It’s a difficult time to be optimistic about the fight against climate change. This summer the world has seen devastating wildfires in Greece and Hawaii, deadly floods in China and Japan, and record heatwaves around the world. UN Secretary-General António Guterres captured the urgency of the crisis in July when he declared: “The era of global warming has ended; the era of global boiling has arrived.”
While I struggle to think of a similar period when we’ve seen so many natural disasters across the globe, it is important not to let our dismay give way to defeat. For while the need to confront the climate crisis has never been more pressing, similarly, there have never been more or better tools and processes available to deliver changes for the better. In this sense, financial decisions matter greatly, whether in areas like green real estate, or impact investment strategies, or allocating to private markets. There is real immediacy to these decisions. In its sixth assessment report (AR6) released earlier this year, the Intergovernmental Panel on Climate Change (IPCC) was stark in its warnings, noting that modelled pathways to limit global warming to less than 1.5°C by the end of this century all required a deep, rapid, and immediate reduction in greenhouse gas emissions.
But the report was also clear about the opportunities for mitigating the crisis. For example, although it noted that in 2019 around 79 per cent of global emissions came from the energy, industry, transport, and buildings sectors, it also reported that options to limit the impact from these industries are increasingly technically viable, cost-effective, and supported by the public.
“Feasible, effective, and low-cost options for mitigation and adaptation are already available,” the report notes with high confidence.
Greener buildings
For me as an investor, one of the most exciting ways to combat climate change is through upgrading the buildings we use. That may not sound too dramatic, but the impact could be huge: the IPCC estimates efficient buildings could reduce net emissions by around 1.5 gigatonnes of CO2-equivalent per year by 2030 - or more than double the current annual emissions of Canada.
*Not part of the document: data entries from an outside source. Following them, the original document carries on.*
Compound & Symmetry & Case & Functional & Remark & Result & measured \\
\hline
In2GaP2As & Imm2, no. 44 & - & PBE & - & volume 25.5 Å³ per atom & - \\
In4Ga3As7 & R3m, no. 160 & R3m order with 29% unlike pairs & PET-OMAD-S+D3(BJ) (machine-learned potential) & without LO-TO splitting & top zone-centre optical mode 264 cm-1 & - \\
cassiterite (SnO2) & - & at 8 GPa & GLLB-SC & - & directional harmonic mean hole mass ⟨1/mh*⟩⁻¹ 1.701 mₑ & - \\
TaNbO5 & I4mm, no. 107 & - & MACE-MPA-0 (machine-learned potential) & - & E_f -2.76 eV/atom & - \\
ordered HgCl0.5I0.5 & I4mm, no. 107 & +3% uniaxial strain along [110], other dimensions held & r2SCAN+D3(BJ) & - & softest optical mode frequency at q = 0 (negative if unstable) 31.11 cm-1 & - \\
SnPtS4 & - & sheet, +2% biaxial strain in its plane & PBE & - & strain-induced change in total energy 8.454 meV/atom; mean normal membrane stress (tension positive) 1.823 N/m & - \\
rock-salt NbN & - & - & r2SCAN & - & volume 11.0 Å³ per atom & volume 10.50 Å³/atom (diffraction) \\
ordered SnSe0.75S1.25 & Cm, no. 8 & +0.75% biaxial strain in the (001) plane & PBE+D3(BJ) & - & volume 23.9 Å³ per atom & - \\
K4SnS4 & P-43m, no. 215 & - & PET-MAD-S 1.6 (machine-learned potential) & - & softest optical mode frequency at q = 0 (negative if unstable) 65.57 cm-1 & - \\
InAl4PN6 & P3m1, no. 156 & - & PET-OMat-S (machine-learned potential) & - & softest optical mode frequency at q = 0 (negative if unstable) -239.9 cm-1 & - \\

Globally, there is the potential to cut greenhouse gas emissions from the building end-use sector by as much as two thirds from current levels, meaning that making improvements in buildings could be more effective in relative terms than improvements in areas like switching to fuel efficient cars or electric vehicles, or promoting bicycling and public transport, or cutting food waste, or even reducing methane in agriculture.
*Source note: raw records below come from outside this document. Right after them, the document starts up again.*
When RbRhTe2 (R-3m) is calculated with SevenNet-0 (machine-learned potential), the ΔHf is -0.64 eV/atom.
We ran r2SCAN+D3(BJ)-ATM on rhombohedral GaIn3Se4 (R3m) (+3% equibiaxial strain in (0001), other strain components zero) and found that its strain energy is 14.64 meV atom⁻¹ and its half-trace of the in-plane stress tensor (compression negative) is 2.573 GPa.
We ran DFT (r2SCAN) on Cu2GeSTeSe (P21) (on the lattice of Cu2SnSTeSe) and found that its lowest zone-centre optic mode frequency (negative when imaginary) is 51.56 cm-1.
When MgPb3SnS5 (R3m) is calculated with DFT (r2SCAN), the mean atomic volume is 24.4 A^3/atom.
We ran PET-OMAD-S (machine-learned potential) on monoclinic Al3AsGaSb3 (Pm) and found that its incompressibility is 52 GPa.
When Ba3La (Fm-3m) is calculated with AM05, the C44 is 14.15 GPa, the ν (Hill average) is 0.186, the vL (polycrystal) is 2.369 km/s, the transverse elastic wave velocity in the polycrystal is 1.471 km/s and the elastic Debye temperature θD is 129.8 K.
When tetragonal CaCu2S4Si (I-42m) (cell parameters taken from SrCu2SiS4) is calculated with DFT (PBEsol), the lowest zone-centre optic mode frequency (negative when imaginary) is 59.08 cm-1, the mean high-frequency relative permittivity is 7.470 and the orientationally averaged refractive index in the long-wavelength limit is 2.733.
When hexagonal HgSnSr (P6_3mc) (uniaxial [0001] strain of +1%) is calculated with DFT (PBEsol), the mean atomic volume is 28.1 A^3/atom.
We ran hybrid DFT (HSE06) on rhombohedral CdS2SeZn2 (R3m) and found that its calculated smallest direct gap is 1.771 eV.
When tetragonal Al4As2NSb (I-4) is calculated with DFT (r2SCAN) (remark: without LO-TO splitting), the top zone-centre optical mode is 559 cm-1.
When NaCl-type CdSe (2 GPa) is calculated with DFT-LDA, the mean atomic volume is 21.0 A^3/atom. In the lab, CdSe (P63mc) at ambient pressure shows a volume of 28.05 Å³/atom (diffraction).
We ran r2SCAN+rVV10 on B2 InRh and found that its electronic density of states near the Fermi level (within about 0.2 eV) is 0.588 states/eV per atom and its average vF is 4.144 10⁵ m/s.
We ran DFT (PBEsol) on orthorhombic CoHfZn (Cmcm) (+1.5% uniaxial deformation along [100], cell otherwise fixed) and found that its calculated electronic band gap is 0.00 eV.
When rhombohedral GaGdO3 (R3c) is calculated with r2SCANh, the maximum local spin moment is 6.942 Bohr magnetons.
When monoclinic Al2InSe3 (C2/m) is calculated with PET-OMat-S+D3(BJ) (machine-learned potential), the lowest zone-centre optic mode frequency (negative when imaginary) is 46.75 cm-1.
When monoclinic Ca2LaO6Ta (C2/m) is calculated with HSE06+BSE (remark: doubtful), the electron–hole binding energy of the lowest direct excitonic state is 0.605 eV and the refractive index at 589 nm including excitonic effects is 2.139.
We ran DFT (PBEsol) on orthorhombic BaBrPb3SbSe2 (Immm) and found that its calculated electronic band gap is 0.00 eV.
When hexagonal BeSTe2Zn2 (P6_3mc) (+3% equibiaxial strain in (11-20), other strain components zero) is calculated with PET-OMAD-S (machine-learned potential), the lowest zone-centre optic mode frequency (negative when imaginary) is 30.24 cm-1.
We ran hybrid DFT (HSE06) on BaVN3 (Cmcm) (at 16 GPa) (remark: without LO-TO splitting) and found that its top zone-centre optical mode is 1312 cm-1.
We ran r2SCAN+D3(BJ)-ATM on orthorhombic CaCdMg2O4 (Cmmm) ((001)-plane biaxial strain: -3%) (remark: without LO-TO splitting) and found that its top zone-centre optical mode is 628 cm-1.
When monoclinic InSc3Se6Tl2 (C2/m) is calculated with MS0, the calculated smallest direct gap is 1.172 eV.
When rhombohedral Al5As3Sb2 (R3m) is calculated with DFT (PBEsol), the transverse elastic wave velocity in the polycrystal is 2.940 km/s and the elastic Debye temperature θD is 331.8 K.
We ran DFT-LDA on InGaAlN3 (P3m1) (at 10 GPa) and found that its mean atomic volume is 11.5 A^3/atom.
When AgCuMgSiTe4 (I-4) (on the lattice of AgCuCdSiTe4) is calculated with HSEsol, the calculated smallest direct gap is 1.535 eV.
When trigonal Cd2PbSeTe2 (P3m1) is calculated with optB86b-vdW (remark: doubtful: it includes the strain energy of another functional's geometry), the ΔHf is -0.38 eV/atom.
When trigonal S2Se4W2Zr (P-3m1) is calculated with r2SCAN+rVV10, the ΔHf is -0.75 eV/atom.
We ran DFT (PBEsol) on α-quartz GeO2 (+6.75% shear, axes [1-100] and [11-20]) and found that its strain energy is 3.349 meV atom⁻¹ and its shearing stress (τ) is 1.188 GPa.
We ran DFT (r2SCAN) on Ga2AlN2P (P3m1) and found that its electronic density of states near the Fermi level (within about 0.2 eV) is 0.059 states/eV per atom.
When tetragonal HfRu2Sb2Zr (P-4m2) is calculated with rVV10, the electronic density of states near the Fermi level (within about 0.2 eV) is 1.370 states/eV per atom.
We ran hybrid DFT (HSE06) on La2InAl (Fm-3m) and found that its calculated electronic band gap is 0.00 eV.
When tetragonal InN4Sc2Y (P4/mmm) is calculated with DFT (PBEsol), the incompressibility is 188 GPa.
We ran SevenNet-0 (machine-learned potential) on tetragonal Br3ClF4K2Ti2 (I4mm) and found that its transverse elastic wave velocity in the polycrystal is 2.489 km/s and its elastic Debye temperature θD is 289.7 K.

Retrofitting our existing real estate assets is one of the most effective ways in which we can reduce the carbon emissions of our built environment. This is particularly important in Europe, where buildings are responsible for 40 per cent of the region’s energy consumption, more than any other sector, and account for 36 per cent of the EU’s energy-related greenhouse gas emissions. Taking something that’s inefficient and upgrading it not only improves the emissions of the asset itself, but also cuts the amount of energy needed to run it, freeing up renewable resources to drive change across other industries. This means that not only can you create a faster route to net zero carbon emissions for the assets in question, but you can also leverage the improvements across other investments or sectors.
Driving change
Regulation is now in place across many markets to support the upgrade of our real estate sector. In Europe we’re also seeing those that rent and occupy our buildings, particularly corporates, making net zero carbon pledges for the next decade or so, and that’s driving a commercial demand for more efficient buildings. But what’s lacking is equity capital.
As vocal as the investment community has been about the importance of ESG and sustainability, actual investment flows have still not been enough. Tucked away in the footnotes of the IPCC’s report is this damming statement, made with ‘high confidence’: “Public and private finance flows for fossil fuels are still greater than those for climate adaptation and mitigation.”
Private finance is especially key to driving change, and impact investing – whereby an investment is benchmarked against measurable and beneficial environmental outcomes, alongside traditional financial returns — can be particularly effective. In the real estate market, for example, where impact strategies are used to finance the retrofit of older buildings to reduce their carbon footprints, we have seen how capital can not only be used to reduce emissions of an asset and to create the potential for wider change, but also to offer meaningful returns.
Part of the problem, in my view, is that too few investors are including impact investment buckets in their strategic asset allocation frameworks. Instead, discussions around portfolio construction tend to revolve around the same old questions regarding 60/40 strategy, rather than shifting the focus to the potential benefits of an impact allocation.
Likewise, non-public markets have a role to play. Increasingly, private markets have become a core allocation for investors, but this is typically only permissible as a specified proportion of overall investments. When the value of public equity or fixed income holdings falls, the denominator effect means that the private holdings of such investors take up a relatively larger share of their portfolios, brushing up against caps or otherwise limiting how much they can commit to private holdings as an asset class. At a time when private markets are often offering strong returns and have the potential to contribute to tackling the climate crisis through impact strategies, this is counterintuitive to say the least, and stands out as another issue that allocators of capital must face.
For investors, the cusp of the horizon promises many more new ways to combat climate change, including many that will come through a combination of technological and financial innovation. But for a bigger, more immediate impact, we only need to make better use of the tools that are already available to us today.